I want to note that attribution to Iranian agents of most of the incidents listed above is itself at least somewhat controversial; of the Beirut barracks bombing,
according to President Reagan's Secretary of Defense Caspar Weinberger "We still do not have the actual knowledge of who did the bombing of the Marine barracks at the Beirut Airport, and we certainly didn't then".[124] Weinberger mentions lack of certainty about Syria or Iran's involvement as the reason why America did not take any retaliatory actions against those states.[125] 
For Khobar Towers,
[British journalist] Abdel Bari Atwan wrote:[23]" ... The Saudi authorities were at pains to implicate Shi'i militants backed by Iran in this attack, since the embarrassing truth that they had their very own homegrown militancy problem was inadmissible; they did not want to give the impression that there was domestic opposition to the deployment of US troops on Saudi soil." ....William Perry, who was the United States Secretary of Defense at the time that this bombing happened, said in an interview in June 2007 that "he now believes al-Qaida rather than Iran was behind a 1996 truck bombing at an American military base."[27]
As for the 1994 Buenos Aires case, which is obscured in the murk of Argentine politicians' attempts to put one another in jail,
James Cheek, United States Ambassador to Argentina at the time of the bombing, told [Gareth Porter of The Nation], "To my knowledge, there was never any real evidence [of Iranian responsibility]. They never came up with anything." The hottest lead in the case, he recalled, was an Iranian defector named Manoucher Moatamer, who "supposedly had all this information." But Moatamer turned out to be only a dissatisfied low-ranking official without the knowledge of government decision-making that he had claimed. "We finally decided that he wasn't credible," Cheek recalled.[113]
Jason Rezaian, who counts his own unjust imprisonment as "IRGC terrorism", also counts the 603 US combat deaths in Iraq attributed to Iranian-planned IEDs between 2003 and 2011, which I think—sorry if this sound cold—doesn't meet any definition. On the other hand Rezaian also thinks listing the IRGC as a terrorist organization is a terrible idea, and he's not alone:
Yes, it’s true that the IRGC has a presence in Syria, Iraq and Yemen that is in many ways opposed to U.S. interests. And it’s also true that the IRGC plays a major role in repression within Iran’s borders. Yet the organization is also a conventional military force that we have in fact worked with when it made sense to do so, as in the fight to eradicate the Islamic State.
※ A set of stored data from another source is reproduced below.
At the DFT (PBEsol) level, a (110) slab of Ba5Mg4Ga (film thickness ~9 Å, {110}-oriented with respect to the parent cubic axes, Sn in place of the outermost Ga) shows a density of states within about 0.2 eV of the Fermi level of 1.064 states/eV per atom.
According to DFT (r2SCAN), a (10-11) slab of V7Co6 (with a thickness of about 8 Å) (remark: doubtful: the cells may be in different spin or electronic states, so their differences needn't come from the stated change) has a work function of 4.45 eV.
According to DFT (PBEsol), the (11-20) surface of La2BiTe [R-3m] (6.9 Å film) has a surface energy of 0.91 J/m2.
At the MS-B86bl level, a Ru3Ir(100) slab [Pmmn, orthorhombic] (t_film = 6.4 Å) shows a work function of 5.13 eV.
According to hybrid DFT (HSE06), the (010) surface of RhAsS [Pca21] (5.8 Å film) has an ionization potential of 5.32 eV.
At the DFT (r2SCAN) level, a Ta2NbWC4(110) slab [P4mm, tetragonal] (t_film = 8.8 Å) shows a density of states within about 0.2 eV of the Fermi level of 0.438 states/eV per atom.
At the r²SCAN+SOC level, a Ta4Al5(110) slab [I4/mmm, tetragonal] (t_film = 12.5 Å) shows a density of states within about 0.2 eV of the Fermi level of 0.418 states/eV per atom.
According to hybrid DFT (HSE06), an Y3PdAl3Si2(10-10) slab [P-62m, hexagonal] (t_film = 5.9 Å) has a work function of 3.22 eV.
At the HSEsol level, Sc2AlNbO7 [Cm] shows a computed smallest direct gap of 6.004 eV.
According to DFT (PBEsol), the point defect Mn_{Cu} in CoCuSn4 [P4/mmm, tetragonal] (1 of 4 replaced) (remark: doubtful) has a net spin moment of the cell of 2.603 μB.
According to hybrid DFT (HSE06), the point defect Ti_{Fe} (12-fold site) in epsilon-Fe5Al8 (1 of 10 replaced) has a density of states within about 0.4 eV of the Fermi level of 0.264 states/eV per atom, a spin polarisation near the Fermi level of -8.16 %, a net spin moment of the cell of 21.75 μB and a largest spin moment on one atom of 2.965 μB.
According to BLYP, a La2NBi(100) slab [P4/nmm, tetragonal] (t_film = 9.5 Å) has an ionization potential of 2.29 eV.
According to r²SCAN+rVV10, a BaAlSnH(11-20) slab [P3m1, trigonal] (t_film = 4.6 Å) has an electron affinity of 3.17 eV.
According to LAK, CdHg2Se3 [Cmc21] has a volume of 31.2 Å³/atom.
According to hybrid DFT (HSE06), a neutral Cd interstitial in CdHgSe2 [I-42d] (32-atom cell) has a computed gap between filled and empty levels of 0.000 eV.
According to DFT (r2SCAN), a PtAu(100) slab [Cmmm, orthorhombic] (t_film = 8.3 Å) has a mean distance to the nearest neighbour of 2.688 Å, a distance between the film's outermost nuclei of 7.029 Å and a shortest distance between two atoms of 2.612 Å.
According to r²SCAN+rVV10, HfZr4Se10 [C2/m, monoclinic] has a computed widest gap near the Fermi level of 0.615 eV and a computed gap between filled and empty levels of 0.615 eV.
At the DFT (PBEsol) level, the point defect Sr_{Ba} in melilite-type Ba2CoSi2O7 (25% Sr substitution) shows a net spin moment of the cell of 6 μB and a largest spin moment on one atom of 2.437 μB.
According to DFT (PBEsol), a (110) slab of Ti3TaNb (slab thickness of about 10 Å, surface indexed in the ordered cell) has a density of states within about 0.2 eV of the Fermi level of 1.619 states/eV per atom.
According to hybrid DFT (HSE06), AuCu3Sn4 [P-3m1, trigonal] has a density of states within about 0.4 eV of the Fermi level of 0.284 states/eV per atom.
At the DFT (PBEsol) level, the neutral point defect Vac_{Hf} (site 3 of 3) in Hf5In3 [Cmmm, orthorhombic] (supercell of 32 atoms) shows a density of states within about 0.4 eV of the Fermi level of 0.849 states/eV per atom.
According to DFT (r2SCAN), the (001) surface of BaIrIn2 [Cmcm] (12.1 Å film) has a surface energy of 0.81 J/m2.
At the WC level, the neutral point defect Vac_{Ba} (12-fold site) in Ba3LaFe2O9 [P-3m1, trigonal] (relative to the pure elements, supercell of 30 atoms) (remark: doubtful: it includes the strain energy of another functional's geometry) shows a formation energy of 8.59 eV.
At the DFT (r2SCAN) level, RuNi2Cu [R3m] shows a formation energy of 0.17 eV/atom.
According to hybrid DFT (HSE06), the neutral point defect Vac_{Ni} in TaNi2Al3 [P4/mmm, tetragonal] (supercell of 24 atoms) has a density of states within about 0.4 eV of the Fermi level of 0.256 states/eV per atom.
According to hybrid DFT (HSE06), the neutral point defect Ti_{i} in Sc14HfTi [Amm2, orthorhombic] (supercell of 32 atoms) has a density of states within about 0.4 eV of the Fermi level of 1.057 states/eV per atom.
At the DFT (r2SCAN) level, a FePt2Zn(110) slab [P4/mmm, tetragonal] (t_film = 5.9 Å) shows a work function of 4.93 eV.
According to DFT (PBEsol), the neutral point defect Pt_{Fe} in Fe4Pt3Pd [P4/mmm, tetragonal] (relative to the pure elements, supercell of 32 atoms) has a formation energy of 0.07 eV.
At the PET-OMat-S (machine-learned potential) level, Ti3MoC4 [C2/m, monoclinic] (remark: without LO-TO splitting) shows a highest zone-center phonon of 708 cm-1.
According to hybrid DFT (HSE06), the (110) surface of PdCrO4 [I41md] (8.9 Å film) has an ionization potential of 7.84 eV.
According to HISS, RuPb2 [I4/mcm, tetragonal] has a bulk modulus of 108 GPa.
At the r²SCAN+D3(BJ) level, Hf2Zr2Se5Te3 [P3m1, trigonal] shows a lattice constant a of 3.836 Å and a lattice constant c of 25.73 Å.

This is probably why our top military commanders and intelligence officials are advocating caution.
(The opponents cited being Joe Dunford, chairman of the Joint Chiefs, and the whole of the CIA; the chief advocates are of course anti-Iran maniacs John Bolton and Mike Pompeo.)

Ishaan Tharoor writes,
“This so-called ‘maximum pressure’ strategy demonstrates that not a lot of thought was given about the complexities involved in the designation, such as the fact that the IRGC is not a monolith and is also made up of conscripts who have no choice but to serve,” Holly Dagres, a nonresident fellow at the Atlantic Council, said to Today’s WorldView. She added that this was part of the reason the national security establishment in Washington long resisted making the move.
The White House’s targeting of Iran also betrays its deep ideological animus toward Tehran. It has entertained no similar measures for the military intelligence services in Pakistan or the Persian Gulf monarchies, which, at various points, have maintained their own networks of support for a host of extremist groups with blood on their hands. Jacob Heilbrunn, editor of the National Interest, argued that the latest decision was “championed by the lurid duo of John Bolton and Mike Pompeo” — Trump’s national security adviser and secretary of state, respectively — neoconservatives who are leading the president “willy-nilly, to a fresh conflict in the Middle East.”
The more blatant that bias in favor of the Sunni monarchies (and the Israeli far right) gets, in my opinion, the more likely it is to lead to some really unpleasant blowback. I'm against it too.